▶ _WHAT NEEDS TO BE DONE_
From the text about making a family schedule, list each activity named to explain what is meant by "every".

▶ _EXCERPT PROVIDED_
BEGIN

What? Stopped already?

Oh, you haven’t even begun yet? Oh. You know why? Possibly it’s because you’ve piled everything you have been delaying all on the first day of your new schedule. Not going to work, you realize? Rather impossible, you say?

Right. So, the next thing your schedule must be is based upon sound reasoning . . . .

—Reasonable

Make a schedule that is reasonably doable. The schedule I will discuss on this page was how WE did it. It was exceedingly doable for us. We thrived on it. I was ecstatic about it. I even . . .

Okay, here’s how:

  1. Your perfect schedule includes every activity your family performs. List them on paper, ask for input, and add to it if you remember more. And by “every” I mean: bedtimes, meals, church, chores, field trips, piano lessons, etc., and school work. It will help if you list it in groups such as: daily, weekly, twice weekly, monthly, etc.
  2. Your perfect schedule is pared down. Many mistake home schooling for hunting—that is, hunting down someone to give lessons on every imaginable subject. If you are seldom home (as in home school) rethink a bunch of the outside activities.
    Or rethink being one of those who arrives on time and gets everything done?

END

▶ _GIVEN RECORDS_
BEGIN

Simulation summary

| crystal | space group | system | theory | remark | maximum atomic displacement in the host lattice [Å] |
|---|---|---|---|---|---|
| MgAg | R-3m | neutral O interstitial, 32-atom cell | LDA | - | 0.179 |
| cubic SnP | - | neutral H interstitial (H(i)), 32-atom supercell | PBEsol | - | 0.296 |
| NiSb2O4 | P4_2/mbc | neutral native O interstitial (O(i)), 28-atom supercell | PBE | not the ground state | 0.214 |
| AlB3N4 | Pm | neutral H interstitial, 32-atom cell | rev-vdW-DF2 | - | 0.143 |
| IrSrO3 | Cmcm | neutral O vacancy (V(O)) (4-fold site), 30-atom supercell | PBE | - | 0.057 |
| Al3As3N8 | Pm | neutral native As interstitial (As(i)), 28-atom supercell | PBE | - | 1.361 |
| Al2NP | P3m1 | neutral O interstitial (O(i)), biaxial ε∥ = -2%, (0001) plane in the ordered lattice's basis, cell size 36 atoms | PBEsol | - | 0.581 |
| O3-CoNaO2 | - | neutral native O interstitial (O(i)), 28-atom supercell | PBEsol | - | 0.530 |
| TlNi2S2 | I4/mmm | neutral B interstitial (B(i)), 25-atom supercell | PBEsol | - | 0.904 |
| Ga4TeSe2S | P3m1 | neutral Ga interstitial, 32-atom cell | PBE+D3(BJ) | - | 0.282 |
| In2AlN3 | Cmc21 | neutral H interstitial, 24-atom cell | PBE | - | 0.202 |
| 2H-TaS2 | - | neutral H interstitial (H(i)), 24-atom supercell | PBE+D3(BJ) | - | 0.043 |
Computed values

Crystal, Symmetry, Case, Theory, Remark, Result
Mg2Pb3S3Se2, R-3m, -, r²SCAN, -, cell volume per atom 24 A^3/atom
Zr2Nb4C3, P-3m1, -, LDA (VWN), -, density of states within about 0.2 eV of the Fermi energy 0.839 states/eV per atom
Cs2Na2TiTe4, C222, -, r2SCAN+D3(BJ)-ATM, -, "relative permittivity εr (electronic contribution, averaged over directions) 4.245; n∞ (orientational average) 2.060"
Y2PdPtAu2Ag2, C222, -, MACE-MPA-0 (machine-learned potential), doubtful: it relaxed to a cell whose proportions differ from the given one's by over 8%, maximum phonon frequency at Γ (simulation cell) 162.6 cm-1; mixing energy relative to YPdAuAg and YPtAuAg in the I-4m2 structure -1.801 meV atom⁻¹
TiNbGe, I4/mmm, -, r²SCAN, -, "bulk resistivity × MFP, c direction 15.74 10⁻¹⁶ Ω m²; relative energy vs. the P-62m polymorph 46.46 meV atom⁻¹"
Ti3NbCu2, P4/mmm, -, optB86b-vdW, doubtful: it includes the strain energy of another functional's geometry, formation energy per atom 0.0 eV/atom
K3Li3P2, R-3m, -, PBEsol+D3(BJ), -, cell volume per atom 24 A^3/atom
InAl5N4As2, R3, "+2.4% biaxial strain in the (0001) plane, other dimensions held", PBE0, -, calculated bandgap energy 2.1 eV
Hf4SnS6Se4, P3m1, -, r2SCAN+D3(BJ), -, ρ 6.273 g/cm^3; average nearest-neighbor distance 2.582 Å; lattice parameter a 3.687 Å; lattice parameter c 30.14 Å; Sn-site bond length averaged over the 6 nearest neighbours 2.626 Å
ordered BaSe0.25Te0.75, Cmmm, +0.8% biaxial strain in the (001) plane, HSE, -, calculated direct band gap 2.377 eV
IrRuPt2O8, Immm, -, GGA-PBEsol, -, net magnetization 0.0 μ_B/atom
CuAlSnTe4, I-4, -, vdW-DF-cx, doubtful: it includes the strain energy of another functional's geometry, formation energy per atom -0.2 eV/atom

END

▶ _RESULT OF THE EXERCISE_
- bedtimes
- meals
- church
- chores
- field trips
- piano lessons
- school work